The school pays for the program at SVSU, in exchange for a promise that the newly minted teachers stay at Charlton Heston for three years after gaining certification.
“You can’t tell the difference” between long-term substitutes and certified teachers at the school, Patterson said.
Kathleen Van Fossan, 30, will become a long-term substitute in September, teaching first grade at Charlton Heston. She has an associate’s degree in early childhood education from Oakland Community College and a bachelor’s degree in English from Alma College.
While that may sound like a good foundation to be a teacher, it doesn’t meet the requirements for certification. A traditional teacher certification in Michigan requires a bachelor’s degree in a teachable subject, completion of a teacher preparation program, student teaching experience and passing scores on teacher certification tests that measure general and subject knowledge.
Working as a paraprofessional among preschoolers at the charter, “I just fell in love with working with students,” Van Fossan said. “I felt like I was really impacting lives.”
What makes her feel she can teach first-graders without a teaching degree?
“I’m passionate,” Van Fossan said. “I also have years of experience [working with preschoolers], so it’s not like I’m fresh blood.”
What long-term subs lack in academic education background, they make up for in life experience, argues long-term sub-turned-certified teacher Cichowski.
“If I would have went to school and came out at 24 to start teaching, I wouldn't have made it,” Cichowski said. “You have to have life experience, you have to have backbone.”
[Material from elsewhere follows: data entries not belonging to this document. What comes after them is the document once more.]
Calculated properties

Calculations on KAu2P (space group I-42d) (+0.75% biaxial strain in the (001) plane) with DFT-r2SCAN yield a hole conductivity effective mass (directional harmonic mean) of 0.346 m_0, a strain energy of 0.208 meV per atom and a mean in-plane stress (negative in compression) of 0.169 GPa. As measured, unstrained Si (diamond, Fd-3m) has a hole mass of 0.52 m_e (300 K). With vdW-DF3-opt1, we obtain for hexagonal diamond Si (+1.5% shear strain between [11-20] and [0001]) a hole conductivity effective mass (directional harmonic mean) of 0.262 m_0, a strain energy of 0.674 meV per atom and a shear stress τ of 0.714 GPa. With DFT-PBEsol, we obtain for cubic Fr₂NiF₆ (space group Fm-3m) (-0.75% biaxial strain in the (001) plane) a hole conductivity effective mass (directional harmonic mean) of 2.927 m_0, a strain energy of 0.492 meV per atom and a mean in-plane stress (negative in compression) of -0.240 GPa. Calculations on C2F6Hg2O6S2 (space group P-1) with r2SCAN+D3(BJ) (remark: doubtful) yield a hole conductivity effective mass (directional harmonic mean) of 4.655 m_0. Calculations on Mg6S2SeTe3 (space group P3m1) with DFT-r2SCAN yield a hole conductivity effective mass (directional harmonic mean) of 0.554 m_0. With rVV10, we obtain for orthorhombic Cl (space group Pbca) (remark: doubtful: it relaxed to a cell whose proportions differ from the given one's by over 8%) a hole conductivity effective mass (directional harmonic mean) of 2.025 m_0. With WC, we obtain for MgBe3Se4 (space group P-43m) a hole conductivity effective mass (directional harmonic mean) of 0.427 m_0. With HSE06+D3, we obtain for triclinic C₃₄H₅₄S₂ (space group P-1) (remark: doubtful) a hole conductivity effective mass (directional harmonic mean) of 3.396 m_0. With DFT-PBEsol, we obtain for tetragonal KMg₄PAs₂ (space group P4/mmm) (at 1 GPa) a hole conductivity effective mass (directional harmonic mean) of 0.550 m_0. With rVV10, we obtain for C3I3N3 (space group R-3c) (at 3 GPa) a hole conductivity effective mass (directional harmonic mean) of 1.556 m_0. With DFT-r2SCAN, we obtain for orthorhombic IrAsTe (space group Pmn2₁) (remark: doubtful: the gap is so narrow that the bands may be inverted) a hole conductivity effective mass (directional harmonic mean) of 0.268 m_0. Calculations on cubic CuAlC₄N₄ (space group P-43m) with DFT-HSE06 (remark: doubtful) yield a hole conductivity effective mass (directional harmonic mean) of 5.947 m_0. Calculations on C10H24Cu2N4O8 (space group P-1) (at 4 GPa) with MVS (remark: not the ground state; doubtful) yield a hole conductivity effective mass (directional harmonic mean) of 2.886 m_0. Calculations on InGaP2 (space group P3m1) with DFT-PBEsol yield a hole conductivity effective mass (directional harmonic mean) of 0.191 m_0. With DFT (LDA), we obtain for monoclinic AgGaSe₂O₈ (space group C2/m) (+2.4% uniaxial strain along [001]) (remark: doubtful) a hole conductivity effective mass (directional harmonic mean) of 3.247 m_0. With MVS, we obtain for tetragonal ordered MgTiIrIn₀.₅Al₀.₅ (space group P-4m2) (+1% biaxial strain in the (001) plane) a hole conductivity effective mass (directional harmonic mean) of 0.685 m_0 and a median of the energy distribution of optical transitions of 2.784 eV.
Simulation summary

Q: What does DFT (PBEsol) give for a neutral Fe monovacancy in FePt2Ni (space group #123) (32-atom cell)?
A: The average displacement of first-nearest-neighbor atoms away from the defect site is -0.007 Å and the largest atomic shift in the host crystal is 0.030 Å.

Q: What does DFT (PBE) give for a neutral Si monovacancy (next to 3 Si and 1 Sn) in SnCSi6 (space group #160) (32-atom cell)?
A: The average displacement of first-nearest-neighbor atoms away from the defect site is -0.296 Å and the largest atomic shift in the host crystal is 0.867 Å.

Task: estimate the DFT (PBEsol) result for a neutral Zr monovacancy in Ce2ZrS6 (space group #164) (36-atom cell).
Answer: average displacement of first-nearest-neighbor atoms away from the defect site 0.191 Å and largest atomic shift in the host crystal 0.681 Å

Task: estimate the r2SCAN meta-GGA result for a neutral Si-on-Ge antisite (site 2 of 2) in Si2CGe (space group P3m1) (32-atom cell).
Answer: average displacement of first-nearest-neighbor atoms away from the defect site -0.025 Å and largest atomic shift in the host crystal 0.030 Å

Cichowski is not a fan of a teacher certification test that, to her, has “absolutely nothing” to do with what life is like in a classroom. “It (the test to become a certified teacher) doesn't say that you're going to be dealing with emotions. It's just, ‘Do I know how to add or multiply or do algebra in order to teach it to the kids?’ That's the smallest part of my job. The absolute smallest.
“I would say that [long-term subs and certified teachers] are absolutely equivalent,” Cichowski said. “There’s a lot of misguided judgement from people because I didn’t go to school for teaching. I think they think we don’t deserve it. But I don’t think one’s better than the other.”
Elizabeth Birr Moje, dean of the University of Michigan School of Education, disagrees, as do studies that show students learn more in classes led by certified teachers.
“The increase in long-term substitutes should concern all of us,” Moje said, “because it means that our children and youth are not accessing full opportunity to learn.”
Back in the main office, superintendent Patterson said there likely will be fewer long-term substitutes at Charlton Heston in the 2019-20 school year. Many of the long-term subs from last year earned accelerated certifications so are no longer substitutes, and more than 90 percent of last year’s teachers signed up to return to the charter.
“I don’t think long-term sub usage is the issue,” Patterson said. “The issue is a teacher shortage. I’m not one to go in panic mode, but I think the panic button should have been hit a while ago on the shortage.”